The key goal of the liquidity and sustainability facility is to provide African countries with increased access to capital and liquidity to navigate the current economic challenges and foster growth. Dr. Songwe stressed the importance of leveraging this facility to support infrastructure development, such as roads and telecommunications, under the African Continental Free Trade Area Agreement. By reducing borrowing costs and encouraging capital influx at lower rates, the facility aims to benefit both sovereigns and private sector entities, particularly small and medium enterprises.
One of the primary benefits of the program is the potential to lower borrowing costs for African economies borrowing from the Euro-bond market. Dr. Songwe highlighted the significant disparity in borrowing costs between African countries and their European counterparts, emphasizing the need to level the playing field and attract more investments to the continent. By establishing a mechanism for investors to recycle their resources through the repo market, the facility creates a win-win situation that promotes sustained investment in Africa.
Addressing concerns about solvency challenges faced by African countries, Dr. Songwe underscored the importance of addressing liquidity issues to prevent solvency crises. By injecting liquidity into the economy, countries can avoid escalating debt distress and maintain financial stability. The initiative aligns with global efforts, such as the debt service suspension initiative, to provide breathing space for countries facing fiscal pressures.

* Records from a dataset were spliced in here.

Simulation summary

We ran DFT (PBEsol) on Sn2SiGeO8 (space group C2) and found that its calculated density is 4.081 g cm⁻³, its ⟨d_NN⟩ is 1.741 Å, its cell length a is 7.039 Å, its b is 7.028 Å, its lattice parameter c is 7.668 Å and its cell angle beta (conventional cell) is 90.37 degrees.
When ordered CuMnGaSe2.5S0.5 (space group P1) is calculated with DFT (PBEsol) (remark: not the ground state), the calculated density is 5.116 g cm⁻³, the ⟨d_NN⟩ is 2.351 Å, the cell length a is 6.826 Å, the b is 6.838 Å, the lattice parameter c is 6.839 Å and the mean S–neighbor distance (4 nearest neighbors) is 2.272 Å.
When MnCdAl4O8 (space group F-43m) is calculated with HSE06 hybrid DFT, the calculated density is 4.694 g cm⁻³, the ⟨d_NN⟩ is 1.947 Å, the cell length a is 8.294 Å, the mean Cd–neighbor distance (4 nearest neighbors) is 2.086 Å and the mean Mn–neighbor distance (4 nearest neighbors) is 2.036 Å.
We ran DFT (PBEsol) on Cu2Al3Mo (space group Imm2) and found that its calculated density is 6.131 g cm⁻³, its ⟨d_NN⟩ is 2.473 Å, its cell length a is 4.030 Å, its b is 7.762 Å, its lattice parameter c is 5.264 Å and its mean Al–neighbor distance (12 nearest neighbors) is 2.744 Å.
When ordered Sr0.25Ca0.75ZrO3 (space group P-42m) is calculated with HSE06 hybrid DFT, the calculated density is 4.764 g cm⁻³, the ⟨d_NN⟩ is 2.162 Å, the cell length a is 5.682 Å, the lattice parameter c is 8.256 Å, the mean Sr–neighbor distance (8 nearest neighbors) is 2.715 Å and the mean Ca–neighbor distance (8 nearest neighbors) is 2.668 Å.
We ran r2SCAN meta-GGA on Au2CoY8 (space group C2/m) and found that its calculated density is 6.656 g cm⁻³, its ⟨d_NN⟩ is 2.870 Å, its cell length a is 17.44 Å, its b is 5.137 Å, its lattice parameter c is 6.758 Å and its cell angle beta (conventional cell) is 106.4 degrees.
We ran DFT (PBEsol) on Mn3LiNaTe4 (space group Cm) and found that its calculated density is 4.750 g cm⁻³, its ⟨d_NN⟩ is 2.731 Å, its cell length a is 16.65 Å, its b is 4.335 Å, its lattice parameter c is 7.682 Å and its cell angle beta (conventional cell) is 117.2 degrees.
In the lab, ZnCaSO (hexagonal, P63mc) shows a density of 3.66 g/cm³ (calculated from lattice parameters). When ZnCaSO (space group Pmm2) is calculated with DFT (PBEsol), the calculated density is 3.793 g cm⁻³, the ⟨d_NN⟩ is 2.254 Å, the cell length a is 3.617 Å, the b is 4.792 Å, the lattice parameter c is 7.755 Å and the mean O–neighbor distance (6 nearest neighbors) is 2.617 Å.
We ran r2SCAN meta-GGA on ZrTi5Fe4Cu2 (space group I4/mmm) and found that its calculated density is 6.854 g cm⁻³, its ⟨d_NN⟩ is 2.577 Å, its cell length a is 4.229 Å, its lattice parameter c is 18.45 Å, its mean Zr–neighbor distance (8 nearest neighbors) is 2.641 Å and its mean Ti–neighbor distance (8 nearest neighbors) is 2.610 Å.
We ran HSE06 hybrid DFT on Ga3In2AlPAs5 (space group R3) and found that its calculated density is 4.994 g cm⁻³, its ⟨d_NN⟩ is 2.468 Å, its cell length a is 7.057 Å, its lattice parameter c is 20.16 Å, its mean In–neighbor distance (4 nearest neighbors) is 2.593 Å and its mean Al–neighbor distance (4 nearest neighbors) is 2.430 Å.
When Ru5Fe3Ir (space group Imm2) is calculated with DFT (PBEsol), the calculated density is 12.65 g cm⁻³, the ⟨d_NN⟩ is 2.590 Å, the cell length a is 3.655 Å, the b is 7.926 Å, the lattice parameter c is 7.838 Å and the mean Ru–neighbor distance (12 nearest neighbors) is 2.613 Å.
We ran DFT (PBEsol) on ordered CdSe0.25S0.75 (space group P-43m) and found that its calculated density is 5.060 g cm⁻³, its ⟨d_NN⟩ is 2.544 Å, its cell length a is 5.897 Å, its mean S–neighbor distance (4 nearest neighbors) is 2.533 Å and its mean Se–neighbor distance (4 nearest neighbors) is 2.615 Å.
We ran r2SCAN+D3(BJ) on ordered OsOBr1.5Cl0.5 (space group C2) and found that its calculated density is 6.994 g cm⁻³, its ⟨d_NN⟩ is 2.178 Å, its cell length a is 5.255 Å, its b is 11.82 Å, its lattice parameter c is 5.258 Å and its cell angle beta (conventional cell) is 90.22 degrees.
We ran DFT (PBEsol) on Pt6Rh2CoSc3 (space group C2/m) and found that its calculated density is 14.57 g cm⁻³, its ⟨d_NN⟩ is 2.737 Å, its cell length a is 9.600 Å, its b is 5.513 Å, its lattice parameter c is 6.763 Å and its cell angle beta (conventional cell) is 90.35 degrees.
When ordered K0.5Na0.25Li0.25AgI2 (space group P222) is calculated with r2SCAN meta-GGA, the calculated density is 4.334 g cm⁻³, the ⟨d_NN⟩ is 2.836 Å, the cell length a is 7.813 Å, the b is 8.448 Å, the lattice parameter c is 9.026 Å and the mean Li–neighbor distance (4 nearest neighbors) is 2.828 Å.
We ran HSE06 hybrid DFT on ordered Ag2GeS2Te0.5Se0.5 (space group Cm) and found that its calculated density is 5.119 g cm⁻³, its ⟨d_NN⟩ is 2.362 Å, its cell length a is 7.218 Å, its b is 12.05 Å, its lattice parameter c is 6.800 Å and its cell angle beta (conventional cell) is 91.35 degrees.
We ran DFT (PBEsol) on Fe5Co2Rh (space group I4/mmm) and found that its calculated density is 8.951 g cm⁻³, its ⟨d_NN⟩ is 2.470 Å, its cell length a is 5.704 Å, its lattice parameter c is 5.701 Å, its mean Rh–neighbor distance (8 nearest neighbors) is 2.470 Å and its mean Co–neighbor distance (8 nearest neighbors) is 2.470 Å.
When Zn3Cd3S2Te3Se (space group Pm) is calculated with r2SCAN meta-GGA, the calculated density is 5.355 g cm⁻³, the ⟨d_NN⟩ is 2.508 Å, the cell length a is 7.375 Å, the b is 4.266 Å, the lattice parameter c is 10.44 Å and the cell angle beta (conventional cell) is 90.16 degrees.
We ran DFT (PBEsol) on Nb3CrC4 (space group Pm-3m) and found that its calculated density is 7.460 g cm⁻³, its ⟨d_NN⟩ is 2.192 Å, its mean Nb–neighbor distance (6 nearest neighbors) is 2.192 Å and its mean Cr–neighbor distance (6 nearest neighbors) is 2.192 Å.
We ran r2SCAN meta-GGA on PtLa4SeTe2 (space group Imma) and found that its calculated density is 7.105 g cm⁻³, its ⟨d_NN⟩ is 3.080 Å, its cell length a is 8.685 Å, its b is 12.83 Å, its lattice parameter c is 9.100 Å and its mean Te–neighbor distance (6 nearest neighbors) is 3.256 Å.
We ran r2SCAN meta-GGA on IrCo3Ce2B4C2 (space group C222) and found that its calculated density is 8.745 g cm⁻³, its ⟨d_NN⟩ is 1.886 Å, its cell length a is 5.171 Å, its b is 10.17 Å, its lattice parameter c is 5.175 Å and its mean Ir–neighbor distance (4 nearest neighbors) is 2.140 Å.
We ran r2SCAN meta-GGA on PbTaSeS (space group C2/m) and found that its calculated density is 8.933 g cm⁻³, its ⟨d_NN⟩ is 2.625 Å, its cell length a is 37.30 Å, its b is 3.417 Å, its lattice parameter c is 5.895 Å and its cell angle beta (conventional cell) is 98.97 degrees.
When Hg4MgCa3As4 (space group P1) is calculated with DFT (PBEsol), the calculated density is 7.055 g cm⁻³, the ⟨d_NN⟩ is 2.756 Å, the cell length a is 5.466 Å, the b is 8.056 Å, the lattice parameter c is 8.060 Å and the mean Ca–neighbor distance (9 nearest neighbors) is 3.156 Å.
When Ru2VSi (space group P42/mmc) is calculated with r2SCAN meta-GGA, the calculated density is 9.057 g cm⁻³, the ⟨d_NN⟩ is 2.534 Å, the cell length a is 5.925 Å, the lattice parameter c is 5.873 Å and the mean Si–neighbor distance (8 nearest neighbors) is 2.534 Å.
When ordered Zr0.5Ti0.5Te0.5SeS0.5 (space group P2/m) is calculated with r2SCAN+D3(BJ), the calculated density is 5.197 g cm⁻³, the ⟨d_NN⟩ is 2.565 Å, the cell length a is 6.383 Å, the b is 3.655 Å, the lattice parameter c is 12.52 Å and the cell angle beta (conventional cell) is 92.13 degrees.
When Cu3Ru3Co (space group Imm2) is calculated with r2SCAN meta-GGA, the calculated density is 10.37 g cm⁻³, the ⟨d_NN⟩ is 2.556 Å, the cell length a is 2.658 Å, the b is 3.662 Å, the lattice parameter c is 18.18 Å and the mean Ru–neighbor distance (12 nearest neighbors) is 2.622 Å.
We ran DFT (PBEsol) on CrMn4RbS8 (space group Cm) and found that its calculated density is 4.432 g cm⁻³, its ⟨d_NN⟩ is 2.354 Å, its cell length a is 17.24 Å, its b is 3.319 Å, its lattice parameter c is 8.303 Å and its cell angle beta (conventional cell) is 104.6 degrees.
When Rh2LaO6 (space group P-31m) is calculated with r2SCAN meta-GGA, the calculated density is 6.100 g cm⁻³, the ⟨d_NN⟩ is 2.017 Å, the cell length a is 5.193 Å, the lattice parameter c is 5.137 Å and the mean Rh–neighbor distance (6 nearest neighbors) is 1.966 Å.
When AuAg5CuPd (space group Fmm2) is calculated with r2SCAN meta-GGA, the calculated density is 11.53 g cm⁻³, the ⟨d_NN⟩ is 2.794 Å, the mean Au–neighbor distance (12 nearest neighbors) is 2.894 Å and the mean Ag–neighbor distance (12 nearest neighbors) is 2.857 Å.
We ran DFT (PBEsol) on ordered Cd0.75Mg0.125Zn0.125S (space group Pm) and found that its calculated density is 4.452 g cm⁻³, its ⟨d_NN⟩ is 2.461 Å, its cell length a is 7.046 Å, its b is 4.062 Å, its lattice parameter c is 13.50 Å and its cell angle beta (conventional cell) is 99.98 degrees.
We ran r2SCAN meta-GGA on ScFeO3 (space group Pnma) and found that its calculated density is 4.777 g cm⁻³, its ⟨d_NN⟩ is 2.007 Å, its cell length a is 5.392 Å, its b is 7.582 Å, its lattice parameter c is 5.061 Å and its mean Fe–neighbor distance (6 nearest neighbors) is 2.015 Å.
We ran HSE06 hybrid DFT on ordered RbO2I0.25Cl0.75 (space group Imm2) and found that its calculated density is 3.398 g cm⁻³, its ⟨d_NN⟩ is 1.962 Å, its cell length a is 6.472 Å, its b is 15.91 Å, its lattice parameter c is 6.672 Å and its mean Cl–neighbor distance (2 nearest neighbors) is 1.554 Å.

In addition to the liquidity and sustainability facility, UNECA is actively engaged in advocating for increased Special Drawing Rights (SDRs) allocations to African economies. Dr. Songwe highlighted the need for equitable distribution of SDRs, with African countries currently receiving only a small fraction of the total allocation. Collaboration with G20 economies and strategic engagement with key stakeholders are essential to secure additional resources and support for the region.
As UNECA continues to drive initiatives aimed at bolstering economic resilience and promoting sustainable investments in Africa, the liquidity and sustainability facility stands out as a critical tool to address the challenges hindering private sector participation. By fostering a conducive environment for investment and leveraging innovative financial mechanisms, the program holds the potential to reshape Africa's economic landscape and pave the way for sustainable growth and development.